NB: My favorite section of Black Blossoms is the fourth and last section, “The Mortician Poems.” This harks back to the poem “Mortician’s Secrets” from your first book, So Often the Pitcher Goes to Water until It Breaks. What brought you to return to this figure from your first book, if it is indeed the same figure that we’re talking about? Are you done with the mortician, or do you hold future plans for him?

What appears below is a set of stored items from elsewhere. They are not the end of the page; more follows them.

Relaxed crystal structures

MnCoGe4 (Aea2), relaxed in r2SCAN:
{"group": "Aea2", "cell": {"a": 5.665, "b": 5.664, "c": 11.664}, "sites": [["Mn", "4a", 0, 0, 0.122], ["Co", "4a", 0, 0, 0.8921], ["Ge", "8b", 0.3434, 0.1555, -0.0103], ["Ge", "8b", 0.2484, 0.2445, 0.2662]]}

La5CoGe3 (P63/mcm), relaxed in r2SCAN:
{"group": "P6_3/mcm", "cell": {"a": 8.988, "c": 7.23}, "sites": [["La", "4d", "1/3", "2/3", 0], ["La", "6g", 0.2366, 0, 0.25], ["Ge", "6g", 0.5901, 0, 0.25], ["Co", "2b", 0, 0, 0]]}

SrCoGe (Pnma), relaxed in r2SCAN:
{"group": "Pnma", "cell": {"a": 7.49, "b": 4.146, "c": 9.309}, "sites": [["Sr", "4c", 0.004, 0.25, 0.6954], ["Co", "4c", 0.0981, 0.25, 0.0112], ["Ge", "4c", 0.2886, 0.25, 0.4337]]}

RG: That mortician is one of my pesky muses. I thought I was done with him in my first book, and then he came back in full force for the third, where he took shape in the stories of the women in his life—his mother, wife, mother-in-law, daughter. I actually have a few more mortician poems that I took out of Black Blossoms. My editor at Four Way Books wisely noted that there was one or two too many. She was right. There’s a fine line between obsession and overindulgence and I started to get too clever and “show-offy.” I think I removed three poems from the series before the book went into print.
The mortician is now gone and buried under language but that only means his ghost is afoot. He’s around here somewhere, biding his time. He’s not in the next book, Unpeopled Eden, but he may be coming back for the fifth, in which I return to the exploration of masculinity and male sexuality. It appears that this mortician has one more story to tell—about his gay lover! How could I deny him entry into my imagination, when his stories are so juicy, when his bordercrossing is so deliciously rendered?
NB: You are a poet, novelist, short fiction writer, a book critic, and, not many people outside of your circle know this, a biographer. About six years ago, you wrote a literary biography on Tomás Rivera. Tomás Rivera, for those who don’t know, was an important pioneer in Chicano literature though he authored only a single slim, but powerful novel …y no se lo trago la tierra, plus numerous short stories and poetry. Yet, at the end, you decided to not publish the manuscript. I’m wondering what led to your decision to withhold publication? Do you have any future plans to write another biography?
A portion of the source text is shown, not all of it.